**Task objective:**
Please make an exact transcription of all the data that follows.

**Saved data entries:**
=== Section Start ===

Relaxed structures: CrCo2Ga

In CrCo2Ga, one Ga atom in 8 was replaced by Si, Zn or Ge. All runs used one cell of 32 atoms, in which the atoms and the lattice relaxed.

CrCo2Ga (Fm-3m), spin-polarized, relaxed in r2SCAN (our DFT code):
{"group": "Fm-3m", "cell": {"a": 5.673}, "sites": [["Co", "8c", 0.25, 0.25, 0.25], ["Cr", "4a", 0, 0, 0], ["Ga", "4b", 0, 0, 0.5]]}

CrCo2Ga (Fm-3m), spin-polarized, relaxed in BEEF-vdW (VASP):
{"group": "Fm-3m", "cell": {"a": 5.733}, "sites": [["Co", "8c", 0.25, 0.25, 0.25], ["Cr", "4a", 0, 0, 0], ["Ga", "4b", 0, 0, 0.5]]}

Si substituting for Ga in CrCo2Ga (Fm-3m), 1 in 8, spin-polarized, relaxed in r2SCAN (our DFT code):
{"group": "Fm-3m", "cell": {"a": 11.324}, "sites": [["Co", "32f", 0.122, 0.122, 0.378], ["Co", "32f", 0.1256, 0.1256, 0.1256], ["Cr", "8c", 0.25, 0.25, 0.25], ["Cr", "24e", 0, 0, 0.2491], ["Ga", "4a", 0, 0, 0], ["Ga", "24d", 0, 0.25, 0.25], ["Si", "4b", 0, 0, 0.5]]}

Si substituting for Ga in CrCo2Ga (Fm-3m), 1 in 8, spin-polarized, relaxed in PBEsol (our DFT code):
{"group": "Fm-3m", "cell": {"a": 11.267}, "sites": [["Co", "32f", 0.1216, 0.1216, 0.3784], ["Co", "32f", 0.1258, 0.1258, 0.1258], ["Cr", "8c", 0.25, 0.25, 0.25], ["Cr", "24e", 0, 0, 0.2485], ["Ga", "4a", 0, 0, 0], ["Ga", "24d", 0, 0.25, 0.25], ["Si", "4b", 0, 0, 0.5]]}

Si substituting for Ga in CrCo2Ga (Fm-3m), 1 in 8, spin-polarized, relaxed in BEEF-vdW (VASP):
{"group": "Fm-3m", "cell": {"a": 11.441}, "sites": [["Co", "32f", 0.1216, 0.1216, 0.3784], ["Co", "32f", 0.1257, 0.1257, 0.1257], ["Cr", "8c", 0.25, 0.25, 0.25], ["Cr", "24e", 0, 0, 0.2488], ["Ga", "4a", 0, 0, 0], ["Ga", "24d", 0, 0.25, 0.25], ["Si", "4b", 0, 0, 0.5]]}

Zn substituting for Ga in CrCo2Ga (Fm-3m), 1 in 8, spin-polarized, relaxed in r2SCAN (our DFT code):
{"group": "Fm-3m", "cell": {"a": 11.34}, "sites": [["Co", "32f", 0.1246, 0.1246, 0.1246], ["Co", "32f", 0.1255, 0.1255, 0.3745], ["Cr", "8c", 0.25, 0.25, 0.25], ["Cr", "24e", 0, 0, 0.2512], ["Ga", "4a", 0, 0, 0], ["Ga", "24d", 0, 0.25, 0.25], ["Zn", "4b", 0, 0, 0.5]]}

Zn substituting for Ga in CrCo2Ga (Fm-3m), 1 in 8, spin-polarized, relaxed in PBEsol (our DFT code):
{"group": "Fm-3m", "cell": {"a": 11.276}, "sites": [["Co", "32f", 0.1245, 0.1245, 0.1245], ["Co", "32f", 0.1257, 0.1257, 0.3743], ["Cr", "8c", 0.25, 0.25, 0.25], ["Cr", "24e", 0, 0, 0.2517], ["Ga", "4a", 0, 0, 0], ["Ga", "24d", 0, 0.25, 0.25], ["Zn", "4b", 0, 0, 0.5]]}

Zn substituting for Ga in CrCo2Ga (Fm-3m), 1 in 8, spin-polarized, relaxed in BEEF-vdW (VASP):
{"group": "Fm-3m", "cell": {"a": 11.459}, "sites": [["Co", "32f", 0.1245, 0.1245, 0.1245], ["Co", "32f", 0.1257, 0.1257, 0.3743], ["Cr", "8c", 0.25, 0.25, 0.25], ["Cr", "24e", 0, 0, 0.2514], ["Ga", "4a", 0, 0, 0], ["Ga", "24d", 0, 0.25, 0.25], ["Zn", "4b", 0, 0, 0.5]]}

Ge substituting for Ga in CrCo2Ga (Fm-3m), 1 in 8, spin-polarized, relaxed in r2SCAN (our DFT code):
{"group": "Fm-3m", "cell": {"a": 11.349}, "sites": [["Co", "32f", 0.1239, 0.1239, 0.3761], ["Co", "32f", 0.1254, 0.1254, 0.1254], ["Cr", "8c", 0.25, 0.25, 0.25], ["Cr", "24e", 0, 0, 0.2484], ["Ga", "4a", 0, 0, 0], ["Ga", "24d", 0, 0.25, 0.25], ["Ge", "4b", 0, 0, 0.5]]}

Ge substituting for Ga in CrCo2Ga (Fm-3m), 1 in 8, spin-polarized, relaxed in PBEsol (our DFT code):
{"group": "Fm-3m", "cell": {"a": 11.289}, "sites": [["Co", "32f", 0.1238, 0.1238, 0.3762], ["Co", "32f", 0.1255, 0.1255, 0.1255], ["Cr", "8c", 0.25, 0.25, 0.25], ["Cr", "24e", 0, 0, 0.2482], ["Ga", "4a", 0, 0, 0], ["Ga", "24d", 0, 0.25, 0.25], ["Ge", "4b", 0, 0, 0.5]]}

Ge substituting for Ga in CrCo2Ga (Fm-3m), 1 in 8, spin-polarized, relaxed in BEEF-vdW (VASP):
{"group": "Fm-3m", "cell": {"a": 11.468}, "sites": [["Co", "32f", 0.1239, 0.1239, 0.3761], ["Co", "32f", 0.1255, 0.1255, 0.1255], ["Cr", "8c", 0.25, 0.25, 0.25], ["Cr", "24e", 0, 0, 0.2484], ["Ga", "4a", 0, 0, 0], ["Ga", "24d", 0, 0.25, 0.25], ["Ge", "4b", 0, 0, 0.5]]}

=== Section End ===

**Solution to this exercise:**
Relaxed structures: CrCo2Ga

In CrCo2Ga, one Ga atom in 8 was replaced by Si, Zn or Ge. All runs used one cell of 32 atoms, in which the atoms and the lattice relaxed.

CrCo2Ga (Fm-3m), spin-polarized, relaxed in r2SCAN (our DFT code):
{"group": "Fm-3m", "cell": {"a": 5.673}, "sites": [["Co", "8c", 0.25, 0.25, 0.25], ["Cr", "4a", 0, 0, 0], ["Ga", "4b", 0, 0, 0.5]]}

CrCo2Ga (Fm-3m), spin-polarized, relaxed in BEEF-vdW (VASP):
{"group": "Fm-3m", "cell": {"a": 5.733}, "sites": [["Co", "8c", 0.25, 0.25, 0.25], ["Cr", "4a", 0, 0, 0], ["Ga", "4b", 0, 0, 0.5]]}

Si substituting for Ga in CrCo2Ga (Fm-3m), 1 in 8, spin-polarized, relaxed in r2SCAN (our DFT code):
{"group": "Fm-3m", "cell": {"a": 11.324}, "sites": [["Co", "32f", 0.122, 0.122, 0.378], ["Co", "32f", 0.1256, 0.1256, 0.1256], ["Cr", "8c", 0.25, 0.25, 0.25], ["Cr", "24e", 0, 0, 0.2491], ["Ga", "4a", 0, 0, 0], ["Ga", "24d", 0, 0.25, 0.25], ["Si", "4b", 0, 0, 0.5]]}

Si substituting for Ga in CrCo2Ga (Fm-3m), 1 in 8, spin-polarized, relaxed in PBEsol (our DFT code):
{"group": "Fm-3m", "cell": {"a": 11.267}, "sites": [["Co", "32f", 0.1216, 0.1216, 0.3784], ["Co", "32f", 0.1258, 0.1258, 0.1258], ["Cr", "8c", 0.25, 0.25, 0.25], ["Cr", "24e", 0, 0, 0.2485], ["Ga", "4a", 0, 0, 0], ["Ga", "24d", 0, 0.25, 0.25], ["Si", "4b", 0, 0, 0.5]]}

Si substituting for Ga in CrCo2Ga (Fm-3m), 1 in 8, spin-polarized, relaxed in BEEF-vdW (VASP):
{"group": "Fm-3m", "cell": {"a": 11.441}, "sites": [["Co", "32f", 0.1216, 0.1216, 0.3784], ["Co", "32f", 0.1257, 0.1257, 0.1257], ["Cr", "8c", 0.25, 0.25, 0.25], ["Cr", "24e", 0, 0, 0.2488], ["Ga", "4a", 0, 0, 0], ["Ga", "24d", 0, 0.25, 0.25], ["Si", "4b", 0, 0, 0.5]]}

Zn substituting for Ga in CrCo2Ga (Fm-3m), 1 in 8, spin-polarized, relaxed in r2SCAN (our DFT code):
{"group": "Fm-3m", "cell": {"a": 11.34}, "sites": [["Co", "32f", 0.1246, 0.1246, 0.1246], ["Co", "32f", 0.1255, 0.1255, 0.3745], ["Cr", "8c", 0.25, 0.25, 0.25], ["Cr", "24e", 0, 0, 0.2512], ["Ga", "4a", 0, 0, 0], ["Ga", "24d", 0, 0.25, 0.25], ["Zn", "4b", 0, 0, 0.5]]}

Zn substituting for Ga in CrCo2Ga (Fm-3m), 1 in 8, spin-polarized, relaxed in PBEsol (our DFT code):
{"group": "Fm-3m", "cell": {"a": 11.276}, "sites": [["Co", "32f", 0.1245, 0.1245, 0.1245], ["Co", "32f", 0.1257, 0.1257, 0.3743], ["Cr", "8c", 0.25, 0.25, 0.25], ["Cr", "24e", 0, 0, 0.2517], ["Ga", "4a", 0, 0, 0], ["Ga", "24d", 0, 0.25, 0.25], ["Zn", "4b", 0, 0, 0.5]]}

Zn substituting for Ga in CrCo2Ga (Fm-3m), 1 in 8, spin-polarized, relaxed in BEEF-vdW (VASP):
{"group": "Fm-3m", "cell": {"a": 11.459}, "sites": [["Co", "32f", 0.1245, 0.1245, 0.1245], ["Co", "32f", 0.1257, 0.1257, 0.3743], ["Cr", "8c", 0.25, 0.25, 0.25], ["Cr", "24e", 0, 0, 0.2514], ["Ga", "4a", 0, 0, 0], ["Ga", "24d", 0, 0.25, 0.25], ["Zn", "4b", 0, 0, 0.5]]}

Ge substituting for Ga in CrCo2Ga (Fm-3m), 1 in 8, spin-polarized, relaxed in r2SCAN (our DFT code):
{"group": "Fm-3m", "cell": {"a": 11.349}, "sites": [["Co", "32f", 0.1239, 0.1239, 0.3761], ["Co", "32f", 0.1254, 0.1254, 0.1254], ["Cr", "8c", 0.25, 0.25, 0.25], ["Cr", "24e", 0, 0, 0.2484], ["Ga", "4a", 0, 0, 0], ["Ga", "24d", 0, 0.25, 0.25], ["Ge", "4b", 0, 0, 0.5]]}

Ge substituting for Ga in CrCo2Ga (Fm-3m), 1 in 8, spin-polarized, relaxed in PBEsol (our DFT code):
{"group": "Fm-3m", "cell": {"a": 11.289}, "sites": [["Co", "32f", 0.1238, 0.1238, 0.3762], ["Co", "32f", 0.1255, 0.1255, 0.1255], ["Cr", "8c", 0.25, 0.25, 0.25], ["Cr", "24e", 0, 0, 0.2482], ["Ga", "4a", 0, 0, 0], ["Ga", "24d", 0, 0.25, 0.25], ["Ge", "4b", 0, 0, 0.5]]}

Ge substituting for Ga in CrCo2Ga (Fm-3m), 1 in 8, spin-polarized, relaxed in BEEF-vdW (VASP):
{"group": "Fm-3m", "cell": {"a": 11.468}, "sites": [["Co", "32f", 0.1239, 0.1239, 0.3761], ["Co", "32f", 0.1255, 0.1255, 0.1255], ["Cr", "8c", 0.25, 0.25, 0.25], ["Cr", "24e", 0, 0, 0.2484], ["Ga", "4a", 0, 0, 0], ["Ga", "24d", 0, 0.25, 0.25], ["Ge", "4b", 0, 0, 0.5]]}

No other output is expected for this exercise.